Hacker News new | ask | show | jobs
by JoshTriplett 770 days ago
> The system ABI of Linux really isn't the syscall interface, its the system libc.

You might have reasons to prefer to use libc; some software has reason to not use libc. Those preferences are in conflict, but one of them is not automatically right and the other wrong in all circumstances.

Many UNIX systems did follow the premise that you must use libc and the syscall interface is unstable. Linux pointedly did not, and decided to have a stable syscall ABI instead. This means it's possible to have multiple C libraries, as well as other libraries, which have different needs or goals and interface with the system differently. That's a useful property of Linux.

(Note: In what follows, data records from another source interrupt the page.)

Mg3Hf2 (R-3m, rhombohedral) was studied in DFT (r2SCAN), where its volume equals 22.7 Å³ per atom.
TaFeNiAl (F-43m, cubic) was studied in mBEEF, where its formation energy equals -0.47 eV per atom.
Within AM05, Na3AsS4 (sodium thioarsenate) (Pmn21, orthorhombic) is found to have a calculated band gap of 2.04 eV.
4H-SnS2 (P63mc) (+4.5% biaxial strain in the (0001) plane) was studied in GW (G0W0@PBE), where its calculated band gap equals 1.55 eV. Experiment gives unstrained SnS2 (4-layer polytype, P63mc) a band gap of 2.22 eV (optical absorption).
Within DFT (r2SCAN), VMoP2 (Pmc21, orthorhombic) is found to have an electron-phonon coupling constant λ of 0.576 and an electrons' mean free path at 300 K of 2.549 nm.
Within vdW-DF3-opt1, LaIr2Al3 (P6/mmm) is found to have a formation energy of -0.77 eV per atom.
MgLa2 (Cmcm, orthorhombic) was studied in DFT (PBEsol) (remark: without LO-TO splitting), where its highest zone-center phonon frequency equals 194 cm⁻¹.
VMo6 (R-3m, rhombohedral) was studied in hybrid DFT (HSE06), where its volume equals 15.1 Å³ per atom.
Within MACE-MPA-0 (machine-learned potential), AlSnSe2 (I4/mcm, tetragonal) is found to have a formation energy of -0.65 eV per atom.
Within HSE12, Ge2C3 (C2/m, monoclinic) is found to have a highest zone-centre vibration of the computed cell of 977.4 cm⁻¹.
Within hybrid DFT (HSE06), BaNi2P2 (I4/mmm) is found to have a calculated band gap of 0.00 eV. In experiments on it, the band gap is 0 eV (a metal, no gap).
Within DFT (r2SCAN), SnGeSSe (R3m, rhombohedral) is found to have a mean electron effective mass of 0.27 electron masses.
ordered Al0.5Ga0.5P (Pmn21, orthorhombic) was studied in DFT (r2SCAN), where its volume equals 20.4 Å³ per atom.
Within HSE06+D3(BJ), As2Se3 (arsenic(III) selenide) (P-3m1, trigonal) is found to have a calculated smallest direct gap of 0.784 eV. As measured, As2Se3 (phase not stated) has a smallest direct gap of 2.2 eV (single crystal, optical absorption and photoconduction).
Bi3SbIn4O12 (Pm) was studied in hybrid DFT (HSE06), where its energy of mixing from BiInO3 and SbInO3 in the Pnma structure equals 2.991 meV/atom.
Within DFT (PBEsol), Ag2Zn2TeO6 (C2/m) (at 8 GPa) is found to have a longest distance from Ag to its first shell of neighbours of 2.155 Å and a change in volume of -12.01 %.
CsTaO3 (caesium tantalate) (Pm-3m, cubic) was studied in DFT (PBEsol), where its Poisson's ratio (Hill average) equals 0.230, its longitudinal speed of sound in a polycrystal equals 6.455 km/s, its transverse speed of sound in a polycrystal equals 3.821 km/s and its elastic Debye temperature equals 526.6 K.
SrTe (strontium telluride) (P63/mmc, hexagonal) (under an applied pressure of 1.5 GPa) was studied in TASK, where its calculated smallest direct gap equals 3.366 eV. Experimentally, SrTe (Fm-3m) at ambient pressure has a smallest direct gap of 3.6 eV (optical spectroscopy).
InGa3Te2Se2 (R3m) was studied in r2SCAN+D4, where its calculated band gap equals 0.61 eV.
Sr5MgSeS5 (Cm, monoclinic) was studied in DFT (PBEsol), where its formation energy equals -2.01 eV per atom.
YNiGe (P63/mmc, hexagonal) was studied in DFT (PBEsol), where its density equals 6.897 g/cm³, its mean distance to the nearest neighbour equals 2.592 Å, its lattice constant a equals 4.151 Å, its lattice constant c equals 7.108 Å and its mean distance from the Ge site to its 3 nearest neighbours equals 2.396 Å.
Hf3Zn2Sn (P4/mmm, tetragonal) was studied in hybrid DFT (HSE06), where its calculated band gap equals 0.00 eV.
Within PET-OMAD-S (machine-learned potential), Y4Sn2N (I4/mmm, tetragonal) is found to have a volume of 24.3 Å³ per atom.
WV3S8 (P-6m2, hexagonal) (with the lattice vectors of WMo3S8) was studied in rVV10, where its lowest optical phonon at the zone centre (negative if imaginary) equals 14.81 cm⁻¹.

There are a couple of established mechanism on Linux for intercepting syscalls: ptrace, and BPF. If you want to intercept all uses of a syscall, intercept the syscall. If you want to intercept a particular glibc function in programs using glibc, or for that matter a musl function in a program using musl, go ahead and use LD_PRELOAD. But the Linux syscall interface is a valid and stable interface to the system, and that's why LD_PRELOAD is not a complete solution.

2 comments

It's true that Linux has a stable-ish syscall table. What is funny is that this caused a whole series of Samsung Android phones to reboot randomly with some apps because Samsung added a syscall at the same position someone else did in upstream linux and folks staticly linking their own libc to avoid boionc libc were rebooting phones when calling certain functions because the Samsung syscall causing kernel panics when called wrong. Goes back to it being a bad idea to subvert your system libc. Now, distro vendors do give out multiple versions of a libc that all work with your kernel. This generally works. When we had to fix ABI issues this happened a few times. But I wouldn't trust building our libc and assuming that libc is portable to any linux machine to copy it to.
> It's true that Linux has a stable-ish syscall table.

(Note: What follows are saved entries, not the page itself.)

First-principles data

| Compound | Space group | Method | Remark | Result |
|---|---|---|---|---|
| Mg<sub>3</sub>ZnO<sub>2</sub>S<sub>2</sub> | Pmm2 | SevenNet-0 (machine-learned potential) | - | ω<sub>max</sub>(Γ) of the simulation cell 589.5 1/cm |
| Rb<sub>3</sub>LuCl<sub>6</sub> (rubidium lutetium chloride) | R-3 | r2SCAN+D4 | doubtful: it includes the strain energy of another functional's geometry | ΔE<sub>f</sub> -2.46 eV/atom |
DFT results

| crystal | space group | case | method | result |
|---|---|---|---|---|
| AuBiNi | F-43m, #216 | V_{Bi}^{0}, 24-atom cell, from the pure elements | DFT-PBEsol | energy of formation 2.79 eV |
| Mo6NbV | P4/mmm, #123 | Ti_{Mo} (site 2 of 3), 1 in 24 | DFT-HSE06 | DOS within ~0.4 eV of E_F 0.457 states/eV per atom |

Crystal & Space group & Case & Theory & Remark & Result \\
\hline
orthorhombic zinc silicon nitride & Pna2$_1$, no. 33 & - & SevenNet-0 (machine-learned potential) & - & E$_{form}$ -0.83 eV atom⁻¹ \\
BeLa$_3$PS$_4$ & P$\bar{4}$3m, no. 215 & (111)-plane biaxial strain: +1.2% & PET-OMAD-S (machine-learned potential) & - & atomic volume 25.1 Å^3/atom \\
ScCdInO4 & Imma & +3% uniaxial strain along [100] & DFT (LDA) & - & conduction-band effective mass 0.24 m0 \\
cubic perovskite cesium cadmium fluoride & - & - & DFT-PBEsol & doubtful & m$_h$* (harmonic average over directions) 1.051 m0 \\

Mn₂CoAl [F4̄3m, cubic], Au_Co defect, 1 of 8 replaced / r2SCAN+rVV10 / net μ_spin per cell: 66 μ_B / highest spin moment of any atom: 3.786 μ_B
YBiV₂O₈ [I4̄m2, tetragonal], H_O defect (site 2 of 2), 4.17% H-doped / vdW-DF2 / net μ_spin per cell: 1 μ_B / highest spin moment of any atom: 0.812 μ_B
CaWO₄ [I4₁/a, tetragonal], Au_W defect, 1 of 8 replaced / DFT (PBEsol) / net μ_spin per cell: 3 μ_B / highest spin moment of any atom: 0.617 μ_B
Ba₃MoO₆ [C2/m, monoclinic], Lu_Ba defect (6-fold site), 1 of 12 replaced / DFT (PBEsol) (remark: doubtful: the moment doesn't fit the electron count, so bands are partly filled on this k-mesh) / net μ_spin per cell: 0.778 μ_B / highest spin moment of any atom: 0.190 μ_B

Calculated properties

Task: estimate the r²SCAN result for PtAu2 [I4/mmm].
Answer: average volume per atom 16.7 Å³ per atom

It's not "stable-ish", it's fully stable. Once a syscall is added to the syscall table on a released version of the official Linux kernel, it might later be replaced by a "not implemented" stub (which always returns -ENOSYS), but it will never be reused for anything else. There's even reserved space on some architectures for the STREAMS syscalls, which were AFAIK never on any released version of the Linux kernel.

The exception is when creating a new architecture; for instance, the syscall table for 32-bit x86 and 64-bit x86 has a completely different order.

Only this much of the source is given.